● Your instructions: Among the entries below, find the lines with "tetragonal" and copy them.
# # # #
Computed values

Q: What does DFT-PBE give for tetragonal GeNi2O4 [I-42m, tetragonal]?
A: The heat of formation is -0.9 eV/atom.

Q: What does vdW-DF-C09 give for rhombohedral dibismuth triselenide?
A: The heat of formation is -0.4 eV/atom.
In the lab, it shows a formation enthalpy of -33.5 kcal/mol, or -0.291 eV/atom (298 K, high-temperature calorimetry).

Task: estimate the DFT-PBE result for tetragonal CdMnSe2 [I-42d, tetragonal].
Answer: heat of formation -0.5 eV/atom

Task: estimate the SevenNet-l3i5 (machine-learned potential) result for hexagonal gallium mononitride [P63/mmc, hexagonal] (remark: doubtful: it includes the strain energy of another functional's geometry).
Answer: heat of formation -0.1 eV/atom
# # # #
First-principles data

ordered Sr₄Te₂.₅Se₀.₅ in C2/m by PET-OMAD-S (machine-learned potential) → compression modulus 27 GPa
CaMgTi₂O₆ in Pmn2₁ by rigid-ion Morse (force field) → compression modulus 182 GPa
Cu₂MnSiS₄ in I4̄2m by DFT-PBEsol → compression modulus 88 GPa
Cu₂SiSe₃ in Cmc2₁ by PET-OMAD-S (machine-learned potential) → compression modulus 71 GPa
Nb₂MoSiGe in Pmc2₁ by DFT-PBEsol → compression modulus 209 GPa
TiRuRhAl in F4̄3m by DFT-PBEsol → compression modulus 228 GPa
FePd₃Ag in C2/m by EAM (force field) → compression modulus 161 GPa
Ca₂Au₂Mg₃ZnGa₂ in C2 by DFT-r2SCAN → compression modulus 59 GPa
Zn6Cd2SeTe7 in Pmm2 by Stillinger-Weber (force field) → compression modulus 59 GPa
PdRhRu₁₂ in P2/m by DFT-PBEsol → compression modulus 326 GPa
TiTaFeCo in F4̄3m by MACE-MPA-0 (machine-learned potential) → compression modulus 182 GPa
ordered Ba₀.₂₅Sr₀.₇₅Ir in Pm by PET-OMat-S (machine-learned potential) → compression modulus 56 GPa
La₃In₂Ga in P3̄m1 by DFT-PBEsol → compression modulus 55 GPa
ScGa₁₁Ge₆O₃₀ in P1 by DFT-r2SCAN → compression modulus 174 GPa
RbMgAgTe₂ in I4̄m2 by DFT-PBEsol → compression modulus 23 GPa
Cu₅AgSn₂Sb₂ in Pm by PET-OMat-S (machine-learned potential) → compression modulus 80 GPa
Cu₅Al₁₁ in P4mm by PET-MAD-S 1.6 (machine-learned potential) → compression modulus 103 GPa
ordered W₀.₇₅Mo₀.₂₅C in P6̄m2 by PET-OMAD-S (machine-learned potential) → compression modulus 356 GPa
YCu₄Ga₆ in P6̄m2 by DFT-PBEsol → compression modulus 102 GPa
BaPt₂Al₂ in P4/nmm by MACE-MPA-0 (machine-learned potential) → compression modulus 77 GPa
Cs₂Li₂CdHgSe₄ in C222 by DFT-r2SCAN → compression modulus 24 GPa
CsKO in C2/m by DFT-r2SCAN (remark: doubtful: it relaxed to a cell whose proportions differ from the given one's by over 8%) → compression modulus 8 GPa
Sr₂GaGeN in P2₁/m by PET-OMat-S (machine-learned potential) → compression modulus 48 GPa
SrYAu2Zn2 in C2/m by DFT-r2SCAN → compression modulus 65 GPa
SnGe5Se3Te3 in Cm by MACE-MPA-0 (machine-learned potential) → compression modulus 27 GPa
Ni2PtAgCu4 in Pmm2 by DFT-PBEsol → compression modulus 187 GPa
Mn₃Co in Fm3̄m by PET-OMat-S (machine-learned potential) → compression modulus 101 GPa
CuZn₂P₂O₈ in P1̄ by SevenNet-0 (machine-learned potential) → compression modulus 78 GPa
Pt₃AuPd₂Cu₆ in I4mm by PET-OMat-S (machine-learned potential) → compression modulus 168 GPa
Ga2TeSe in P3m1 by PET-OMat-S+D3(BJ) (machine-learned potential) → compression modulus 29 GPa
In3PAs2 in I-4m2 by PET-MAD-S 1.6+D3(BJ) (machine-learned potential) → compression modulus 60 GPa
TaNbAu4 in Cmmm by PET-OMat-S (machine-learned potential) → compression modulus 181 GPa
# # # #
● Solution to this task:
Q: What does DFT-PBE give for tetragonal GeNi2O4 [I-42m, tetragonal]?
Task: estimate the DFT-PBE result for tetragonal CdMnSe2 [I-42d, tetragonal].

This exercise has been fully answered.